Holocaust Denial-What it is and why evangelical scholars must categorically reject it

Richard Pierard Richard V. Pierard, Professor Emeritus of History at Indiana State University and Gordon College, scholar-in-residence and holder of the Stephen Phillips Chair of History at Gordon College, Massach
01 September, 2005 5 min read

The Holocaust – the attempt by the German Nazis to wipe out the entire Jewish population of Europe – is the greatest tragedy the Jewish people have ever faced. It is also a Christian problem because most of the perpetrators of the Holocaust were baptised church members. The bystanders who did nothing to halt it or even to assist their beleaguered Jewish neighbours also belonged to Protestant and Catholic churches.

Unfortunately, there are some who claim the Holocaust never happened. Their claim that the Jews imagined or invented their tragedy is the most virulent form of anti-Semitism imaginable.

Although Holocaust deniers may try to infiltrate our ranks, we as Evangelicals must sound forth a firm and deliberate ‘NO’ to all efforts of deniers to spread their pernicious ideas among us.

Introduction

I begin by quoting three statements, the first from General Dwight D. Eisenhower who, in his memoir

Crusade in Europe(p.409), relates his visit to the Buchenwald concentration camp on 13 April 1945.

‘I visited every nook and cranny of the camp because I felt it my duty to be in a position from then on to testify at first hand about these things in case there ever grew up at home the belief or assumption that “the stories of Nazi brutality were just propaganda”.

‘Some members of the visiting party were unable to go through the ordeal. I not only did so but as soon as I returned to Patton’s headquarters that evening, I sent communications to both Washington and London, urging the two governments to send instantly to Germany a random group of newspaper editors and representative groups from the national legislatures.

‘I felt that the evidence should be immediately placed before the American and British publics in a fashion that would leave no room for cynical doubts.’

No holes?

The second quotation comes from a feature article by John Sack entitled ‘Daniel in the deniers’ den’ (

Esquiremagazine, February 2001).
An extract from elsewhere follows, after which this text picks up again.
According to r2SCAN+rVV10+SOC, the (100) facet of Hf2AlSi2 (Immm, #71) (d_slab = 7.7 Å) has a density of states within about 0.2 eV of the Fermi level of 0.529 states/eV per atom. At the optB88-vdW level, the (110) surface of Ba2GaSn6 (Fm-3m) (7.2 Å film) (remark: doubtful) shows a density of states within about 0.2 eV of the Fermi level of 0.554 states/eV per atom. At the r2SCAN level, the (100) facet of ZrZn2Sb (I-4m2, #119) (d_slab = 6.0 Å) shows a density of states within about 0.2 eV of the Fermi level of 0.447 states/eV per atom. At the HSE06 level, a (100) film of YbRu2Si2 (about 8 Å thick, with Co for the outermost Ru) shows a density of states within about 0.2 eV of the Fermi level of 0.344 states/eV per atom, a spin polarisation near the Fermi level of 1.39 % and a largest spin moment on one atom of 1.350 μB. At the r2SCAN level, the (110) facet of FeCo4 (I4/m, #87) (d_slab = 13.2 Å) shows a density of states within about 0.2 eV of the Fermi level of 0.790 states/eV per atom, a spin polarisation near the Fermi level of -66.61 % and a largest spin moment on one atom of 2.994 μB. According to SOGGA, Zr2Ge (P-62m, #189) has a density of states within about 0.2 eV of the Fermi level of 0.661 states/eV per atom. According to r2SCAN+SOC, ordered Hf0.2Zr0.8Zn (P4/mmm, #123) has a density of states within about 0.2 eV of the Fermi level of 0.223 states/eV per atom. At the v2-sregTM level, Sr2PbGe2 (Cmmm, #65) shows a density of states within about 0.2 eV of the Fermi level of 0.391 states/eV per atom.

He describes his experiences at an ‘international conference’ of the Institute for Historical Review.

There he dined with a man from Alabama, Dr Robert Countess, a Presbyterian minister and scholar of classical Greek and Hebrew who was a self-proclaimed Evangelical. He had taught briefly at Covenant College in Tennessee and was a member in good standing of the Evangelical Theological Society.

Countess was wearing a shirt that read, ‘No holes? No holocaust!’ This referred to a claim by French denier, Paul Faurisson, that he had examined the ruined roofs of the infamous gas chambers at Auschwitz concentration camp and found no holes through which the cyanide pellets could have been dropped to kill the people inside. He therefore concluded that the Holocaust was a myth.
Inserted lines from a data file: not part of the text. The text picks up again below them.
Simulation summary

[DFT-r2SCAN] Rh2FeAl (I4/mmm): maximum local moment m_max = 3.43 μB, spontaneous magnetization = 0.99 T, magnitude of the spin polarisation P at the Fermi energy = 55 %, energy of the lowest non-ferromagnetic order relative to the ferromagnetic state = 124 meV per magnetic atom
[r2SCAN+rVV10] Sr2SnC3 (Pbam) (remark: the magnetic order is undecided): maximum local moment m_max = 0.05 μB, spontaneous magnetization = 0.02 T, magnitude of the spin polarisation P at the Fermi energy = 30 %
[r2SCAN+rVV10] Cr3TeSe2 (Cmcm): maximum local moment m_max = 3.70 μB, spontaneous magnetization = 1.14 T, magnitude of the spin polarisation P at the Fermi energy = 100 %, energy of the lowest non-ferromagnetic order relative to the ferromagnetic state = 30.4 meV per magnetic atom
[DFT-r2SCAN] TiMnSi2 (Pbam): maximum local moment m_max = 1.83 μB, spontaneous magnetization = 0.00 T, magnitude of the spin polarisation P at the Fermi energy = 0.00 %, energy of the lowest non-ferromagnetic order relative to the ferromagnetic state = -21 meV per magnetic atom
[r2SCAN+rVV10] HgGeMoBr6 (C2/m): maximum local moment m_max = 2.15 μB, spontaneous magnetization = 0.00 T, energy of the lowest non-ferromagnetic order relative to the ferromagnetic state = -17 meV per magnetic atom
[r2SCAN+rVV10] MnNi2Bi (P4/mmm): maximum local moment m_max = 3.93 μB, spontaneous magnetization = 0.00 T, magnitude of the spin polarisation P at the Fermi energy = 0.00 %, energy of the lowest non-ferromagnetic order relative to the ferromagnetic state = -32 meV per magnetic atom
[DFT-r2SCAN] K3Na2Hf3Ti4Te14 (P-3m1) (remark: the magnetic order is undecided): maximum local moment m_max = 0.99 μB, spontaneous magnetization = 0.00 T, magnitude of the spin polarisation P at the Fermi energy = 0.00 %, energy of the lowest non-ferromagnetic order relative to the ferromagnetic state = 0.0 meV per magnetic atom
[DFT-r2SCAN] Ta2Mn3Si (P63/mmc): maximum local moment m_max = 2.00 μB, spontaneous magnetization = 0.00 T, magnitude of the spin polarisation P at the Fermi energy = 0.00 %, energy of the lowest non-ferromagnetic order relative to the ferromagnetic state = -20.2 meV per magnetic atom
[DFT-HSE06] Cs3FeI3Br2F (Pc): maximum local moment m_max = 3.74 μB, spontaneous magnetization = 0.00 T, energy of the lowest non-ferromagnetic order relative to the ferromagnetic state = -4 meV per magnetic atom
[DFT-r2SCAN] Rb2LuIrO6 (Fm-3m): maximum local moment m_max = 0.64 μB, spontaneous magnetization = 0.00 T, magnitude of the spin polarisation P at the Fermi energy = 0.00 %, energy of the lowest non-ferromagnetic order relative to the ferromagnetic state = -38 meV per magnetic atom
[r2SCAN+U+rVV10] CrMoF7 (P-1) (remark: the magnetic order is undecided): maximum local moment m_max = 2.40 μB, spontaneous magnetization = 0.05 T, energy of the lowest non-ferromagnetic order relative to the ferromagnetic state = -6 meV per magnetic atom
[DFT-r2SCAN] Ti2W10Re3Mn (R-3m): maximum local moment m_max = 2.81 μB, spontaneous magnetization = 0.09 T, magnitude of the spin polarisation P at the Fermi energy = 19 %, energy of the lowest non-ferromagnetic order relative to the ferromagnetic state = 18 meV per magnetic atom
[r2SCAN+U+rVV10] Co2ClF3 (P2/m): maximum local moment m_max = 2.64 μB, spontaneous magnetization = 0.00 T, energy of the lowest non-ferromagnetic order relative to the ferromagnetic state = -17 meV per magnetic atom
[DFT-r2SCAN] Sc3O5 (P1) (remark: the magnetic order is undecided): maximum local moment m_max = 0.42 μB, spontaneous magnetization = 0.02 T, energy of the lowest non-ferromagnetic order relative to the ferromagnetic state = 0.0 meV per magnetic atom
[r2SCAN+U] CuCoO2 (P42/mmc): maximum local moment m_max = 2.43 μB, spontaneous magnetization = 0.00 T, energy of the lowest non-ferromagnetic order relative to the ferromagnetic state = -36 meV per magnetic atom
[DFT-r2SCAN] Ta2VN5 (C2/m) (remark: the magnetic order is undecided): maximum local moment m_max = 0.59 μB, spontaneous magnetization = 0.04 T, magnitude of the spin polarisation P at the Fermi energy = 6 %, energy of the lowest non-ferromagnetic order relative to the ferromagnetic state = -3 meV per magnetic atom
[DFT-r2SCAN] TaFe4 (I4/mmm): maximum local moment m_max = 2.85 μB, spontaneous magnetization = 0.00 T, magnitude of the spin polarisation P at the Fermi energy = 0.00 %, energy of the lowest non-ferromagnetic order relative to the ferromagnetic state = -8 meV per magnetic atom
[DFT-r2SCAN] CaMn2GeN4 (I-42m) (remark: the magnetic order is undecided): maximum local moment m_max = 3.10 μB, spontaneous magnetization = 0.00 T
[DFT-r2SCAN] PdGa2O3 (R3m) (remark: the magnetic order is undecided): maximum local moment m_max = 0.41 μB, spontaneous magnetization = 0.00 T, magnitude of the spin polarisation P at the Fermi energy = 0.00 %, energy of the lowest non-ferromagnetic order relative to the ferromagnetic state = -1 meV per magnetic atom
[DFT-r2SCAN] Mo3Fe10Al20Si6 (I4/mmm): maximum local moment m_max = 1.22 μB, spontaneous magnetization = 0.00 T, magnitude of the spin polarisation P at the Fermi energy = 0.00 %, energy of the lowest non-ferromagnetic order relative to the ferromagnetic state = -58 meV per magnetic atom
[r2SCAN+U] CaFeVO4 (P21/c): maximum local moment m_max = 3.97 μB, spontaneous magnetization = 0.00 T, energy of the lowest non-ferromagnetic order relative to the ferromagnetic state = -60 meV per magnetic atom
[DFT-r2SCAN] Sm2MoMn2FeGe4 (P-4m2) (remark: 4f moments left out): maximum local moment m_max = 3.67 μB, spontaneous magnetization = 0.24 T, magnitude of the spin polarisation P at the Fermi energy = 7 %, energy of the lowest non-ferromagnetic order relative to the ferromagnetic state = -107.3 meV per magnetic atom
[DFT-r2SCAN] MnCoGa4 (P4/mmm) (remark: the magnetic order is undecided): maximum local moment m_max = 2.77 μB, spontaneous magnetization = 0.00 T, magnitude of the spin polarisation P at the Fermi energy = 0.00 %, energy of the lowest non-ferromagnetic order relative to the ferromagnetic state = 0.0 meV per magnetic atom
[r2SCAN+rVV10] CrNb3Se8 (P-3m1) (remark: the magnetic order is undecided): maximum local moment m_max = 2.71 μB, spontaneous magnetization = 0.00 T, magnitude of the spin polarisation P at the Fermi energy = 0.00 %
[r2SCAN+rVV10] Ag2BiGeO5 (Pbca): maximum local moment m_max = 0.41 μB, spontaneous magnetization = 0.00 T, energy of the lowest non-ferromagnetic order relative to the ferromagnetic state = -4 meV per magnetic atom
[DFT-r2SCAN] SrV2O4Se2 (P1) (remark: the magnetic order is undecided): maximum local moment m_max = 1.19 μB, spontaneous magnetization = 0.24 T, energy of the lowest non-ferromagnetic order relative to the ferromagnetic state = 0.0 meV per magnetic atom
[DFT-r2SCAN] Bi4Co2O9 (P1): maximum local moment m_max = 2.65 μB, spontaneous magnetization = 0.00 T, energy of the lowest non-ferromagnetic order relative to the ferromagnetic state = -263 meV per magnetic atom
[DFT-r2SCAN] KBa3La4V8O24 (P4/mmm): maximum local moment m_max = 1.02 μB, spontaneous magnetization = 0.00 T, magnitude of the spin polarisation P at the Fermi energy = 0.00 %, energy of the lowest non-ferromagnetic order relative to the ferromagnetic state = -44 meV per magnetic atom
[DFT-HSE06] LaYIrO5 (C2/m) (remark: the magnetic order is undecided): maximum local moment m_max = 1.03 μB, spontaneous magnetization = 0.00 T
[r2SCAN+rVV10] CsNaMn2P2 (P4/nmm): maximum local moment m_max = 3.79 μB, spontaneous magnetization = 0.00 T, energy of the lowest non-ferromagnetic order relative to the ferromagnetic state = -506 meV per magnetic atom
[r2SCAN+U+rVV10] Co(SO4)F (P-1): maximum local moment m_max = 3.06 μB, spontaneous magnetization = 0.00 T, energy of the lowest non-ferromagnetic order relative to the ferromagnetic state = -62 meV per magnetic atom
[r2SCAN+rVV10] manganese disulfide (MnS2) (I-42d): maximum local moment m_max = 3.02 μB, spontaneous magnetization = 0.55 T, magnitude of the spin polarisation P at the Fermi energy = 100 %, energy of the lowest non-ferromagnetic order relative to the ferromagnetic state = 56 meV per magnetic atom; vs measured: MnS2 (Pa-3): ordered moment 5 μB (for Mn, 4.2 K)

Earlier, Countess had declared in a letter to the editor of the Seventh-day Adventist magazine

Liberty(March 1988) that ‘current scholarly research’ on the Nazi era revealed ‘the extreme exaggerations’ of Jewish deaths. The number of Jews ‘not accounted for during the war period was at most between 300,000 and 1.5 million’.

Hoax?

The third quotation is an article by Herman Otten in his magazine

Christian News(7 May 1990). The outspoken Lutheran fundamentalist proclaimed, ‘The time has come for Christians to stop believing and promoting one of the biggest lies and slanders of the Twentieth Century’ — the idea that the Germans exterminated six million Jews during World War II and planned to kill all Jews in Europe.

He said he was challenging ‘one of the most sacred doctrines in the world’ — the ‘Holocaust religion’. Promoting this ‘hoax’ as truth, he maintained, was lying and a violation of the commandment not to bear false witness.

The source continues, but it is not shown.